**Instructions for the task**
Using the text on regex comments and mode modifiers, explain why the example <B>(?i)very(?-i)</B> doesn't work with Python or Tcl.

(Selected text begins)

Using Regular Expressions Metacharacters with .net – Comments and Mode Modifiers
With many flavors, the regex modes and match modes described earlier can be modified within the regex by the following constructs.
Mode modifier: (?modifier), such as (?i) or (?-i)
Many flavors now allow some of the regex and match modes to be set within the regular expression itself. A common example is the special notation (?i), which turns on case-insensitive matching, and (?-i), which turns it off. For example, <B>(?i)very(?-i)</B> has the very part match with case insensitivity, while still keeping the tag names case-sensitive. This matches ‘<B>VERY</B>’ and ‘<B>Very</B>’, for example, but not ‘<b>Very</b>’.
This example works with most systems that support (?i), including Perl, PHP, java.util.regex, Ruby,[] and the .NET languages. It doesn’t work with Python or Tcl, neither of which support (?-i).
With most implementations except Python, the effects of (?i) within any type of parentheses are limited by the parentheses (that is, turn off at the closing parentheses). So, the (?-i) can be eliminated by wrapping the case-insensitive part in parentheses and putting (?i) as the first thing inside: <B>(?:(?i)very)</B>.
The mode-modifier constructs support more than just ‘i’. With most systems, you can use at least those shown in Table 1. Some systems have additional letters for additional functions. PHP, in particular, offers quite a few extra, as does Tcl (see its documentation).
| Table 1: Common Mode Modifiers Letter | ||
| Regex | RegexDefinition ( or Use) | |
| i | case-insensitivity match mode | |
| x | free-spacing and comments regex mode | |
| s | dot-matches-all match mode | |
| m | enhanced line-anchor match mode | |
Mode-modified span: (?modifier
, such as (?i:)
The example from the previous section can be made even simpler for systems that support a mode-modified span. Using a syntax like (?i:), a mode-modified span turns on the mode only for what’s matched within the parentheses. Using this, the <B>(?:(?i)very)</B> example is simplified to <B>(?i:very)</B>. When supported, this form generally works for all mode-modifier letters the system supports. Tcl and Python are two examples that support the (?i) form, but not the mode-modified span (?i:) form.
Comments: (?#)and #
Some flavors support comments via (?#). In practice, this is rarely used, in favor of the free-spacing and comments regex mode. However, this type of comment is particularly useful in languages for which it’s difficult to get a newline into a string literal, such as VB.NET.

(Selected text ends)
(Source information begins)

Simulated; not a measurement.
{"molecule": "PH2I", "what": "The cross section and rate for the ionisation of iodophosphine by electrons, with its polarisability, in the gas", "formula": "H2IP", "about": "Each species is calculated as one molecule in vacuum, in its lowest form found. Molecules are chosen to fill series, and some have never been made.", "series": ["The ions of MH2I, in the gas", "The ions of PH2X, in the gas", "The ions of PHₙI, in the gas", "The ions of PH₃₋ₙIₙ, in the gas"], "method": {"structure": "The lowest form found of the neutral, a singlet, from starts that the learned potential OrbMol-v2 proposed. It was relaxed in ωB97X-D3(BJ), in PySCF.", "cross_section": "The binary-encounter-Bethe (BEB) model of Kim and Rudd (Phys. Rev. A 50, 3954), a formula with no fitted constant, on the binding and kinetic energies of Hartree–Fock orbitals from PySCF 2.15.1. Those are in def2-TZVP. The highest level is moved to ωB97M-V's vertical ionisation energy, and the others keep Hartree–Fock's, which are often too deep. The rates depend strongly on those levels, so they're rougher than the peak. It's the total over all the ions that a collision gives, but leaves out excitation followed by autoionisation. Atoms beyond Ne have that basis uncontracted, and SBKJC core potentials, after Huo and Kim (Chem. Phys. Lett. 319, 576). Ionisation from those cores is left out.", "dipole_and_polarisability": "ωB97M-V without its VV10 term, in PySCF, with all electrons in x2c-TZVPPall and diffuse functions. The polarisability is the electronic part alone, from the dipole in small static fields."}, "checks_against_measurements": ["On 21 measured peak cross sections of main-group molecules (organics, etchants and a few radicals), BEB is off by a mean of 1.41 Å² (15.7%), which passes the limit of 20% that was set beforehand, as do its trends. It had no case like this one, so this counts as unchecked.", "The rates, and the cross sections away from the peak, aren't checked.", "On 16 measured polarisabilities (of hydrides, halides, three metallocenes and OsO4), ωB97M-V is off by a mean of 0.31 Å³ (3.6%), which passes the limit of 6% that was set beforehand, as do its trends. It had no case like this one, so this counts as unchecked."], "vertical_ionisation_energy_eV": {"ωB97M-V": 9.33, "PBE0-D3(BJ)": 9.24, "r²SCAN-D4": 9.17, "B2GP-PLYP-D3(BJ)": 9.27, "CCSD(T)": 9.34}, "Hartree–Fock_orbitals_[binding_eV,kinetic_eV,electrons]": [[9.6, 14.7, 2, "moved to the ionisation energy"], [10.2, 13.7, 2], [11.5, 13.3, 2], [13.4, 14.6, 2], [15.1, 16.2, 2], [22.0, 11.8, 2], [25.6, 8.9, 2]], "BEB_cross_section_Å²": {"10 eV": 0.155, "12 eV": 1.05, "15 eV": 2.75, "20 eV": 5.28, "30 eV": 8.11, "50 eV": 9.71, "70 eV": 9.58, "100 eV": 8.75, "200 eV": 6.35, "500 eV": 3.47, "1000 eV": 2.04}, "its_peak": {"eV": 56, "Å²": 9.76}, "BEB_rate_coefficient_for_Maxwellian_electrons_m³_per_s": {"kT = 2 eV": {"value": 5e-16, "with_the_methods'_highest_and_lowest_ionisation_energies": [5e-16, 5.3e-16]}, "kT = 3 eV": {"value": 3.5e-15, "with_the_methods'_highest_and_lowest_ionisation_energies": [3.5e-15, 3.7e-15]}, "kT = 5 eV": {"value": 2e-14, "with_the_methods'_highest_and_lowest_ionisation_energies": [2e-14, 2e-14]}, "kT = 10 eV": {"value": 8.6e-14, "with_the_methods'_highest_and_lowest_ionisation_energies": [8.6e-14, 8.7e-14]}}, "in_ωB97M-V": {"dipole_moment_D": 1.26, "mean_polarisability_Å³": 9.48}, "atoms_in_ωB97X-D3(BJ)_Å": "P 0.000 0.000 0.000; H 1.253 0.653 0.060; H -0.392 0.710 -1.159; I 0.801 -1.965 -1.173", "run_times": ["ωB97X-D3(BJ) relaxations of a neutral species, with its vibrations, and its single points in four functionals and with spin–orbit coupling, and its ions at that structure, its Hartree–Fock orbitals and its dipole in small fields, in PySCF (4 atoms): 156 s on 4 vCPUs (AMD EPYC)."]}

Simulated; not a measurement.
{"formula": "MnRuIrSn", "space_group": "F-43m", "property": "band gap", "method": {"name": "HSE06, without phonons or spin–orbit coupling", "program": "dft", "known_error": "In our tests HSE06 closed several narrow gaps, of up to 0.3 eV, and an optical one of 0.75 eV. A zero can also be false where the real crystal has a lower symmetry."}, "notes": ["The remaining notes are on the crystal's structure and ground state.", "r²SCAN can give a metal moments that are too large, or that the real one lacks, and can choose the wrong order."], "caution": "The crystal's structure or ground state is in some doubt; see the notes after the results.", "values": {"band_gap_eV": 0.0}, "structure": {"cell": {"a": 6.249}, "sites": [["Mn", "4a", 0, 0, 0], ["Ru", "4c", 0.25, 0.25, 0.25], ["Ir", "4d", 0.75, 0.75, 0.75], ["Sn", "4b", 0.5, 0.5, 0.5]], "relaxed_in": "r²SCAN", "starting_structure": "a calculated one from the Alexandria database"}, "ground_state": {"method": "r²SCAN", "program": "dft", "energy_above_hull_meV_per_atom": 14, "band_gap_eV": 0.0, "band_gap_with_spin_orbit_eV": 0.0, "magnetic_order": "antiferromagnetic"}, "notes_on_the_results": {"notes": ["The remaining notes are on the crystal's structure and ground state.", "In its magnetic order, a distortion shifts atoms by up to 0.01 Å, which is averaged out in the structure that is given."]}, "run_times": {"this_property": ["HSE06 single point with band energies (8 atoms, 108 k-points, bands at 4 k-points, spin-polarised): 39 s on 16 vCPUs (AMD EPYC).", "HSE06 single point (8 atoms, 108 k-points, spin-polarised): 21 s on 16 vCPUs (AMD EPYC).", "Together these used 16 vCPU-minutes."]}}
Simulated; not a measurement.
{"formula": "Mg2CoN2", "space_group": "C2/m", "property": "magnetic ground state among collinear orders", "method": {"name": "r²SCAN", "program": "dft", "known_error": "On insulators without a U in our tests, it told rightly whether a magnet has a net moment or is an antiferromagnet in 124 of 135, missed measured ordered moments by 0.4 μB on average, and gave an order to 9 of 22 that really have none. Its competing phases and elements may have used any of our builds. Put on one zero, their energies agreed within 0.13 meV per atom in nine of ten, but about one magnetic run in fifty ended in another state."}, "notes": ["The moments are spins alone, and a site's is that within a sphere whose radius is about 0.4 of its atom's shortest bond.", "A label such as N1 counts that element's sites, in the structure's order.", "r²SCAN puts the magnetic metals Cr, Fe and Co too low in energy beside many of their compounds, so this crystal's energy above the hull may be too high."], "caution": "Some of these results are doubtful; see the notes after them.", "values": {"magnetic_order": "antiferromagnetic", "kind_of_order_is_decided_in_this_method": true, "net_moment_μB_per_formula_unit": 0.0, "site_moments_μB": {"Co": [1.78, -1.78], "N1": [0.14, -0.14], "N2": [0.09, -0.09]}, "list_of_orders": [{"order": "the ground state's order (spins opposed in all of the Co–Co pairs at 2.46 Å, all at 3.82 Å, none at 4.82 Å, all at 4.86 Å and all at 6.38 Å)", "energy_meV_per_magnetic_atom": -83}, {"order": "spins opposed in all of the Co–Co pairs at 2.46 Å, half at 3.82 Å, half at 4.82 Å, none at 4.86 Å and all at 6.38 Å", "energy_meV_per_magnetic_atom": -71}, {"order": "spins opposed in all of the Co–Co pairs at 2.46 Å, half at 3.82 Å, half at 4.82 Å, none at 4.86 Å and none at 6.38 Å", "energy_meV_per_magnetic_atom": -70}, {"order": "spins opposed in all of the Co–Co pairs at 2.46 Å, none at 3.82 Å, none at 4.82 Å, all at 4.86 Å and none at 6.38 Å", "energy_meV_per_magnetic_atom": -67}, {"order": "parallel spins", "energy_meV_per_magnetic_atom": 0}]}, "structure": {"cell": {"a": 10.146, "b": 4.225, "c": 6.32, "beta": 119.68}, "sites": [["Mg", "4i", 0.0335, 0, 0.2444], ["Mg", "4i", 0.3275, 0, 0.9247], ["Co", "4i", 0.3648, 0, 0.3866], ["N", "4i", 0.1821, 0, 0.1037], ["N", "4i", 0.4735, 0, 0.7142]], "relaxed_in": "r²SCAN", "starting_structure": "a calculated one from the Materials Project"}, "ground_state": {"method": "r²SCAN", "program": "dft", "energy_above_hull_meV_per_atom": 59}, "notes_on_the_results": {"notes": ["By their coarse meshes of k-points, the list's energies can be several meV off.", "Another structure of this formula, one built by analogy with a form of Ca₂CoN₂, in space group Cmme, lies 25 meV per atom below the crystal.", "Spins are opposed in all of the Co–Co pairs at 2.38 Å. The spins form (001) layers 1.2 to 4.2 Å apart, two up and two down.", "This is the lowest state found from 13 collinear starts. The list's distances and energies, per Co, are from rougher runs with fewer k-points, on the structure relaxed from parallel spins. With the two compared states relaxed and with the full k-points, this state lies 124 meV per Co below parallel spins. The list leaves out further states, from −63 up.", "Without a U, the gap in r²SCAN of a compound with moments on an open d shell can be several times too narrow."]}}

(Source information ends)

**Exercise result**
The example relies on (?-i) to turn case-insensitive matching off, and neither Python nor Tcl supports (?-i).